SOFIA (Reuters) - Bulgaria has put a tender to operate Sofia airport on hold after a consortium that built a runway at one of the terminals filed a complaint against the procedure with the country's competition watchdog.
"The process has been put on hold as we must observe the law," the transport ministry's spokesman said on Sunday.
He was unable to provide more details about the complaint, submitted by the consortium of Kuwait's Mohammed Abdulmohsin Al-Kharafi & Sons Company (MAK) and United Arab Emirates' ADMAK General Contracting Company.
A spokesman for Bulgaria's Commission for Protection of Competition said the regulator would consider the complaint in the coming days.
Bulgaria has launched a tender to operate Sofia airport for 35 years, in a deal expected to bring some 1.2 billion levs (482 million pounds) into state coffers. [L5N18E1W6]. The deadline for bids was set for Oct. 20.
Under Bulgarian legislation, however, the procedure should now be temporarily "frozen", until the dispute involving MAK/ADMAK has been resolved.

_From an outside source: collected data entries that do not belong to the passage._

Calculated properties

When the (010) surface of scotlandite (PbSO₃) (8.0 Å film) is calculated with DFT-PBEsol, the electron affinity (EA) is 3.46 eV.
We ran PBEsol+D3(BJ) on a freestanding sheet of γ-InSe (2 layers) and found that its electron affinity (EA) is 4.47 eV. As measured, InSe (layered, R3m) has an electron affinity of 4.45 eV (few layers).
We ran DFT-PBEsol on the (010) surface of RbYCdAs2 in Cmc21 (15.0 Å film) and found that its electron affinity (EA) is 3.11 eV.
When the (11-20) surface of CdZnO2 in R3m (3.4 Å film) is calculated with DFT (r2SCAN), the electron affinity (EA) is 3.71 eV.
When the (110) surface of orthorhombic tridymite (SiO₂) in C222₁ (13.2 Å film) is calculated with PBE+D3(BJ), the electron affinity (EA) is 5.00 eV. Experimentally, SiO2 (amorphous) has an electron affinity of 0.9 eV (298 K).
When the (110) surface of zinc-blende CuCl (9.6 Å film) is calculated with HSE06+D3(BJ), the electron affinity (EA) is 3.77 eV.
When a freestanding sheet of W₂MoS₃Se₃ is calculated with DFT (r2SCAN) (remark: doubtful), the electron affinity (EA) is 3.63 eV.
When a freestanding sheet of skippenite (Bi₂Se₂Te) (1 layer) is calculated with DFT-PBEsol, the electron affinity (EA) is 4.60 eV.
When the (100) surface of orthorhombic platinum germanide Pt₃Ge₂ in Cmcm (3.5 Å film) is calculated with DFT-PBE, the electron affinity (EA) is 4.79 eV.
We ran DFT-PBEsol on a freestanding sheet of CrSiTe₃ and found that its electron affinity (EA) is 4.57 eV.
We ran optB88-vdW on a freestanding sheet of monoclinic Hf₂ZrS₂Se₄ in Cm (1 layer) and found that its electron affinity (EA) is 5.27 eV.
We ran PBE+D3(BJ) on a freestanding sheet of rhombohedral ordered GaTe₀.₅Se₀.₅ in R3m (3 layers) (remark: doubtful) and found that its electron affinity (EA) is 3.86 eV.
When the (11-20) surface of CdHgS2 in P3m1 (4.2 Å film) is calculated with HSE06@PBE, the electron affinity (EA) is 3.85 eV.
We ran DFT-PBEsol on the (001) surface of high-temperature clinoenstatite (MgSiO₃) in C2/c (9.8 Å film) and found that its electron affinity (EA) is 3.18 eV.
When the (11-20) surface of rhombohedral ordered Mg₀.₅Zn₀.₅O in R3m (6.5 Å film) is calculated with PBE+D3(BJ), the electron affinity (EA) is 3.60 eV.
We ran PBE+D3 on the (110) surface of H₄NBr phase IV (14.0 Å film) and found that its electron affinity (EA) is 1.48 eV.
We ran rev-vdW-DF2 on a freestanding sheet of α-SnSe in Pnma (1 layer) (remark: doubtful: the k-points may have missed a band edge, or a crossing of bands) and found that its electron affinity (EA) is 3.50 eV. Experiment gives SnSe (orthorhombic (GeS-type, Pnma)) an electron affinity of 4.03 eV ((100) face, photoemission plus optical absorption).
When the (11-20) surface of Sc2InAlN4 in P3m1 (3.5 Å film) is calculated with HSEsol, the electron affinity (EA) is 2.42 eV.
We ran hybrid DFT (HSE06) on the (001) surface of monoclinic ordered Ge₀.₅Si₀.₅O₂ in P2₁/c (9.4 Å film) and found that its electron affinity (EA) is 4.12 eV.
When the (100) surface of orthorhombic MgSiN2 in Pna21 (13.3 Å film) is calculated with revPBE, the electron affinity (EA) is 2.39 eV.
When the (11-20) surface of rhombohedral titanium platinum nickel germanide Ti₂PtNiGe₂ in R3m (8.1 Å film) is calculated with DFT (LDA), the electron affinity (EA) is 4.37 eV.
When the (010) surface of CdZnSe2 in Cm (6.2 Å film) is calculated with PBE0@PBE, the electron affinity (EA) is 3.28 eV.
When the (010) surface of orthorhombic cesium telluride Cs₂Te in Pnma (8.6 Å film) is calculated with DFT-PBEsol, the electron affinity (EA) is 1.70 eV. Measurements on Cs2Te (Pnma) find an electron affinity of 0.2 eV (p-type).
We ran HSE06@PBE on a slab cut parallel to the (11-20) plane of ordered Cd₀.₂₅Zn₀.₇₅S (about 8 Å thick (on the ordered crystal's own axes), with Te for the outermost S) and found that its electron affinity (EA) is 3.48 eV.
When the (110) surface of cubic cesium potassium sulfide CsKS in F-43m (5.5 Å film) is calculated with DFT (r2SCAN), the electron affinity (EA) is 0.90 eV.
When a freestanding sheet of Hf₄S₄TeSe₃ is calculated with DFT-PBEsol, the electron affinity (EA) is 5.00 eV.
We ran DFT (LDA) on a sheet of Mg2H2O3 in P-3m1 (2 layers) and found that its electron affinity (EA) is 1.11 eV.
When the (100) surface of orthorhombic scandium tantalum oxide ScTaO₄ in Cmmm (13.3 Å film) is calculated with DFT-PBE, the electron affinity (EA) is 5.80 eV.
When a sheet of 4H-SnS2 in P63mc (1 layer) is calculated with HSE06@PBE, the electron affinity (EA) is 4.94 eV. Experimentally, SnS2 (P-3m1) has an electron affinity of 4.16 eV (single crystal, 300 K, slight surface contamination, possible band bending, XPS and IPES).
When the (11-20) surface of In2Al3Sb5 in R3m (8.9 Å film) is calculated with DFT-PBEsol, the electron affinity (EA) is 4.07 eV.
We ran DFT (r2SCAN) on the (010) surface of orthorhombic Zn₃S₂Se in Imm2 (17.3 Å film) and found that its electron affinity (EA) is 3.56 eV.
We ran DFT-PBEsol on the (11-20) surface of rhombohedral In₃Al₂P₂As₃ in R3m (8.3 Å film) and found that its electron affinity (EA) is 4.07 eV.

DFT results

When Ba4PtSeBr2 (P2/m) is calculated with r2SCAN+rVV10, the average Bader volume of Ba is 29.9 Å^3, the average Bader volume of Pt is 44.8 Å^3, the average Bader volume of Se is 42.2 Å^3 and the average Bader volume of Br is 42.6 Å^3.
We ran r2SCAN+rVV10 on InNaTe (Cmcm) and found that its modulus of the indium nuclear quadrupole coupling e²Qq/h is 363 MHz, its highest pure quadrupole resonance frequency of indium is 57.9 MHz, its electric field gradient V_zz at Te is -23.1 ×10²¹ V/m² and its η_Q(Te) is 0.07.
When GaGe3Ni4Sr2 (P-4m2) is calculated with r²SCAN, the average Bader charge of Sr is 1.36 e, the average Bader charge of Ni is -0.41 e, the average Bader charge of Ga is 0.06 e and the average Bader charge of Ge is -0.38 e.
We ran r²SCAN on AlIn2Y3 (P4/mmm) and found that its formation energy per atom is -0.54 eV per atom.
When MoNb2Ti6 (P-3m1) is calculated with r²SCAN, the total magnetic moment per atom is 0.54 μB/atom.
When MgS3Sc2 (P-3m1) is calculated with r²SCAN, the spectral width of the hyperbolic regime is 0.96 eV and the average interband contribution to Im(ε) in the 800–2500 nm range is 7.5.
We ran r²SCAN on Y5Sn3S (P63/mcm) and found that its formation energy per atom is -1.27 eV per atom.
We ran r²SCAN on CaIrZn3 (Cmcm) and found that its atomic volume is 18.0 A^3/atom.
When Mg2InGa9 (P4/mmm) is calculated with r²SCAN, the ω_p is 8.65 eV, the rms band velocity at the Fermi level is 12.3 ×10⁵ m/s, the interconnect figure of merit ρλ is 8.58 ×10⁻¹⁶ Ω m², the minimum unscreened plasma frequency is 7.99 eV, the highest plasma frequency ω_p in any direction is 8.97 eV and the figure of merit ρλ along the optimal transport axis is 7.97 ×10⁻¹⁶ Ω m².
When HoHg3 (P63/mmc) is calculated with r²SCAN, the average Bader charge of Ho is 1.65 e and the average Bader charge of Hg is -0.55 e.
We ran r²SCAN on RhSi3V12 (Pmmm) and found that its ω_p is 2.33 eV, its rms band velocity at the Fermi level is 1.74 ×10⁵ m/s, its interconnect figure of merit ρλ is 17.4 ×10⁻¹⁶ Ω m², its minimum unscreened plasma frequency is 2.28 eV, its highest plasma frequency ω_p in any direction is 2.41 eV and its figure of merit ρλ along the optimal transport axis is 15.1 ×10⁻¹⁶ Ω m².
We ran r2SCAN+rVV10 on C8H16Cl2N2OPtS (P-1) and found that its per-atom electron population of the occupied N(2p) states is 3.5, its band center ε_2p − E_VBM of occupied N states is -5.19 eV, its per-atom electron population of the occupied H(1s) states is 0.7, its band center ε_1s − E_VBM of occupied H states is -5.46 eV, its per-atom electron population of the occupied Pt(5d) states is 8.5 and its band center ε_5d − E_VBM of occupied Pt states is -2.38 eV.
We ran r2SCAN+rVV10 on I6In2NaRb (R3) and found that its modulus of the sodium nuclear quadrupole coupling e²Qq/h is 0.365 MHz and its highest pure quadrupole resonance frequency of sodium is 0.183 MHz.
We ran r2SCAN+rVV10 on CrIrTe4 (C2/m) and found that its single-crystal elastic constant C44 is 9.5 GPa, its single-crystal elastic constant C55 is 14.1 GPa, its single-crystal elastic constant C66 is 25.2 GPa, its single-crystal elastic constant C15 is -3.0 GPa, its single-crystal elastic constant C25 is -5.5 GPa and its single-crystal elastic constant C35 is -9.1 GPa.
We ran r²SCAN on Cu2P4Zr9 (P4/mbm) and found that its absorptive part of the interband relative permittivity at 3 eV is 13 and its absorptive part of the interband relative permittivity at 5 eV is 9.8.
When Ag2CdS3SeSn (Cm) is calculated with GW (G₀W₀@r2SCAN), the quasiparticle weight at the valence band maximum is 0.74 and the quasiparticle weight at the conduction band minimum is 0.78.
When Rb2IClF6 (P1) is calculated with r²SCAN, the computed SOC-corrected minimum direct gap is 3.54 eV.
When BaAl5 (P6/mmm) is calculated with r²SCAN, the atomic volume is 21.8 A^3/atom.
We ran r²SCAN on antiperovskite CCo3Mg and found that its bulk elastic modulus is 183 GPa.
When Ca3La2Pd4 (P21/c) is calculated with r²SCAN, the Ca 3d partial density of states at the Fermi level per eV per Ca atom is 0.26, the La 5d partial density of states at the Fermi level per eV per La atom is 0.79, the La 4f partial density of states at the Fermi level per eV per La atom is 0.065 and the Pd 4d partial density of states at the Fermi level per eV per Pd atom is 0.079.
We ran r²SCAN on Al4U (Imma) and found that its single-crystal elastic constant C44 is 53.9 GPa, its single-crystal elastic constant C55 is 69.6 GPa and its single-crystal elastic constant C66 is 74.0 GPa.
We ran r²SCAN on AgCLa2Ni (P4/mmm) and found that its R at λ = 450 nm is 45 %, its R at λ = 550 nm is 56 %, its R at λ = 633 nm is 49 % and its R at λ = 650 nm is 49 %.
When Sc3AgAu (Cmcm) is calculated with r²SCAN, the bulk resistivity times mean free path along the axis where the product is largest is 53.6 ×10⁻¹⁶ Ω m².
We ran r²SCAN on AmH9Re (P63/mmc) and found that its formation energy per atom is -0.25 eV per atom.
We ran r²SCAN on CoIn4PdSr2 (Amm2) and found that its computed band-gap energy is 0.00 eV.
We ran r²SCAN on Ca2Ga8Y (Immm) and found that its σ_abs/V for a small spherical nanoparticle in water at λ = 400–700 nm is 13 μm²/μm³ and its σ_abs/V for a small spherical nanoparticle in water at λ = 700–1350 nm is 5.7 μm²/μm³.
We ran r²SCAN on GeMn4Se8 (F-43m) and found that its occupied Se 4p band center relative to the Fermi level is -3.38 eV.
We ran r²SCAN on NiPd2Pt6 (C2/m) and found that its formation energy per atom is -0.06 eV per atom.
We ran r2SCAN+rVV10 on C24H40O6 (P-1) and found that its conduction-band effective mass is 6.60 m_0.
We ran r²SCAN on Pt2RhV (Amm2) and found that its computed band gap with SOC is 0.00 eV.
We ran r2SCAN+rVV10 on CsPaOBr4 (C2/m) and found that its electric field gradient V_zz at O is 1.22 ×10²¹ V/m², its η_Q(O) is 0.23, its modulus of the oxygen nuclear quadrupole coupling e²Qq/h is 0.757 MHz and its highest pure quadrupole resonance frequency of oxygen is 0.225 MHz.
When CoPd2 (I4/mmm) is calculated with r²SCAN, the Co–Pd nearest-neighbor distance is 2.62 angstrom.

Operators of airports in Munich, Frankfurt, Zurich, Lyon, Dublin and London Heathrow, as well as firms from Qatar, Turkey and China, have expressed an initial interest in the tender for the country's main airport, the transport ministry said.
The government hopes to grant a concession to operate the airport, which was used by more than four million passengers in 2015, by the end of the year and will use the proceeds to modernise debt-ridden state railway operator BDZ.
The airport is currently operated by the state.